It is not uncommon for an employee who is injured on the job to file a workers' compensation claim as a result of the injury.  In fact, employers should expect this will happen.  However, once the workers' compensation claim is filed, employers often take offense and seek to discharge the employee.

A note of caution though:  many states, such as Texas, dictate that an employer cannot discharge an employee who has filed a workers' compensation claim in good faith.  Tex. Labor Code Section 451.001.  This includes a prohibition on any retaliatory action by an employer if the employee even hires an attorney to represent the employer in the workers' compensation claim. 
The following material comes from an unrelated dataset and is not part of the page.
0.5402, 0.819, 0.8209], ["O", 0.195, 0.1004, 0.6088], ["Y", 0.7029, 0.647, 0.8434], ["Y", 0.2771, 0.2571, 0.5856], ["Y", 0.3499, 0.0484, 0.7485], ["Y", 0.2652, 0.0472, 0.505], ["O", 0.2003, 0.3367, 0.6458], ["O", 0.4204, 0.8638, 0.7377], ["Y", 0.6052, 0.8101, 0.7541], ["O", 0.4551, 0.302, 0.6076], ["O", 0.0119, 0.286, 0.809], ["Y", 0.4676, 0.2221, 0.8344], ["Y", 0.7192, 0.2369, 0.9244], ["O", 0.0605, 0.2005, 0.9669], ["Y", 0.8314, 0.1741, 0.6164], ["O", 0.2804, 0.1713, 0.8138], ["O", 0.5394, 0.7918, 0.566], ["O", 0.9286, 0.3291, 0.6439], ["O", 0.8858, 0.283, 0.8908], ["O", 0.6047, 0.8963, 0.91], ["Y", 0.5828, 0.2738, 0.5447], ["Y", 0.2735, 0.7323, 0.5762], ["Y", 0.4632, 0.4865, 0.6248], ["O", 0.9037, 0.3751, 0.4665], ["Y", 0.4552, 0.4564, 0.9246], ["O", 0.6455, 0.4103, 0.934], ["O", 0.7518, 0.2939, 0.7605], ["Y", 0.6025, 0.5158, 0.7359], ["O", 0.4097, 0.1577, 0.5386], ["O", 0.1407, 0.3721, 0.5603], ["O", 0.1624, 0.217, 0.4967], ["O", 0.4192, 0.8519, 0.9724], ["O", 0.3024, 0.9289, 0.5595], ["O", 0.8302, 0.0481, 0.9303], ["Y", 0.4968, 0.975, 0.5555], ["Y", 0.8319, 0.8308, 0.9141], ["Y", 0.1137, 0.8503, 0.736], ["O", 0.4486, 0.0635, 0.8742], ["O", 0.0866, 0.9785, 0.5014], ["O", 0.3095, 0.8332, 0.8736], ["O", 0.0105, 0.8014, 0.8847], ["O", 0.7241, 0.1417, 0.676], ["O", 0.9296, 0.6026, 0.6429], ["Y", 0.2913, 0.94, 0.637], ["O", 0.1777, 0.205, 0.8925], ["Y", 0.878, 0.6429, 0.7234], ["O", 0.3715, 0.7487, 0.6402], ["Y", 0.3813, 0.6851, 0.7063], ["Y", 0.4841, 0.0282, 0.9401], ["Y", 0.3435, 0.3414, 0.7301], ["Y", 0.8615, 0.9903, 0.7029], ["Y", 0.1666, 0.6828, 0.8924], ["O", 0.9809, 0.9728, 0.7628], ["O", 0.3673, 0.9222, 0.4672], ["O", 0.219, 0.1959, 0.73], ["O", 0.7611, 0.8554, 0.6511], ["Y", 0.1135, 0.5708, 0.7846], ["O", 0.0492, 0.039, 0.8477], ["O", 0.4692, 0.1803, 0.7047], ["O", 0.3389, 0.4131, 0.4708], ["Y", 0.9394, 0.7923, 0.6316], ["O", 0.221, 0.6912, 0.744], ["O", 0.2873, 0.6916, 0.5076], ["O", 0.666, 0.1933, 0.8567], ["Y", 0.9601, 0.8737, 0.8229], ["O", 0.0894, 0.6593, 0.9639], ["O", 0.1357, 0.8428, 0.6148], ["O", 0.5717, 0.6401, 0.9673], ["O", 0.4854, 0.9826, 0.6279], ["Y", 0.9938, 0.1333, 0.9064], ["O", 0.2804, 0.0326, 0.9408]]}, "definitions": "The barrier for holes is the channel's valence edge less the insulator's, and that for electrons is the insulator's conduction edge less the channel's. By our own rule, the glass's valence edge passes over one filled level for every 20 anions, which in oxides usually puts it 0.2 to 0.7 eV under the highest, and with nitrogen can put it further. Its conduction edge passes over up to as many empty levels that are spread over fewer than ten atoms.", "run_times": ["r²SCAN and HSE06 on the channel's crystal in our DFT code (8 atoms): 85 s on 16 vCPUs (Intel Xeon).", "melt, quench and vibrations of the glass with PET-MAD, 6 runs (100 atoms): 794 to 1,457 s each on 4 vCPUs (AMD EPYC, Intel Xeon).", "r²SCAN relaxation of the glass in our DFT code, 6 runs (100 atoms): 71 to 793 s each on 16 vCPUs (AMD EPYC, Intel Xeon).", "levels of the glass in our DFT code, once with HSE06 and twice with dielectric-dependent PBE0, 6 runs (100 atoms): 268 to 374 s each on 16 vCPUs (AMD EPYC, Intel Xeon).", "melt and quench of the insulator on the channel with PET-MAD, 10 runs (225 atoms): 661 to 2,100 s each on 16 vCPUs (AMD EPYC, Intel Xeon).", "r²SCAN relaxation of the stack in our DFT code, 10 runs (225 atoms): 204 to 579 s each on 16 vCPUs (AMD EPYC, Intel Xeon)."]}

["O", 0.4291, 0.6504, 0.7661], ["O", 0.0064, 0.7128, 0.7105], ["P", 0.8654, 0.7127, 0.9284], ["Be", 0.6477, 0.7574, 0.9308], ["Be", 0.4608, 0.5885, 0.8282], ["O", 0.8793, 0.6724, 0.6598], ["O", 0.7137, 0.8722, 0.7688], ["O", 0.9369, 0.9959, 0.8536], ["O", 0.8457, 0.3546, 0.9244], ["Be", 0.235, 0.0241, 0.8909], ["O", 0.8996, 0.4218, 0.7975], ["O", 0.4768, 0.0735, 0.7565], ["Be", 0.2344, 0.8796, 0.8421], ["Be", 0.6294, 0.994, 0.7113], ["Be", 0.4929, 0.3068, 0.9506], ["O", 0.8289, 0.6792, 0.963], ["O", 0.6701, 0.8228, 0.6619], ["O", 0.637, 0.0959, 0.9143]]}, "definitions": "The barrier for holes is the channel's valence edge less the insulator's, and that for electrons is the insulator's conduction edge less the channel's. By our own rule, the glass's valence edge passes over one filled level for every 20 anions, which in oxides usually puts it 0.2 to 0.7 eV under the highest, and with nitrogen can put it further. Its conduction edge passes over up to as many empty levels that are spread over fewer than ten atoms.", "run_times": ["r²SCAN and HSE06 on the channel's crystal (8 atoms): 8 s on 16 vCPUs (Intel Xeon).", "melt, quench and vibrations of the glass with PET-MAD, 6 runs (139 atoms): 3,218 to 3,987 s each on 4 vCPUs (AMD EPYC).", "r²SCAN relaxation of the glass in the DFT code, 6 runs (139 atoms): 128 to 317 s each on 16 vCPUs (Intel Xeon).", "levels of the glass in the DFT code, once with HSE06 and twice with dielectric-dependent PBE0, 6 runs (139 atoms): 158 to 400 s each on 16 vCPUs (AMD EPYC, Intel Xeon).", "melt and quench of the insulator on the channel with PET-MAD, 10 runs (313 atoms): 1,181 to 5,265 s each on 16 vCPUs (AMD EPYC, Intel Xeon).", "r²SCAN relaxation of the stack in the DFT code, 10 runs (409 atoms): 209 to 501 s each on 16 vCPUs (Intel Xeon)."]}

Of course, employees have the burden to show a link between a discharge and the filing of the workers' compensation claim.  Employees can prove the link by either direct or circumstantial evidence.  However, there is a somewhat heightened standard to clear, as the employee must demonstrate that, but for the filing of the workers' compensation claim, the employee would not have been discharged.  Tex. Labor Code Section 451.002(b); Armendariz v. Redcats U.S.A., L.P., 390 S.W.3d 463 (Tex. App. -- El Paso 2012, no pet.).  If an employee cannot demonstrate that the discharge was solely a result of filing a claim, the employee must show the filing of the claim was at least a determining factor in the termination.  Burfield v. Brown, Moore & Flint, Inc., 51 F.3d 583 (5th Cir. 1995). 

Once a link is shown by the employee, the employer has the burden to show a legitimate reason behind the discharge.  Continental Coffee Prods. Co. v. Cazarez, 903 S.W.2d 70 (Tex. App. -- Houston [14th Dist.] 1995, pet. granted).  If an employer can rebut the employee's evidence, the burden shifts back to the employee to produce controverting evidence of a retaliatory motive.   


So the moral of the story:  The next time employers want to discharge an employee who has fired a workers' compensation claim, it would be wise to think twice.  This is one of the easier issues for an employer to avoid...however, it is still a situation that keeps happening over and over again.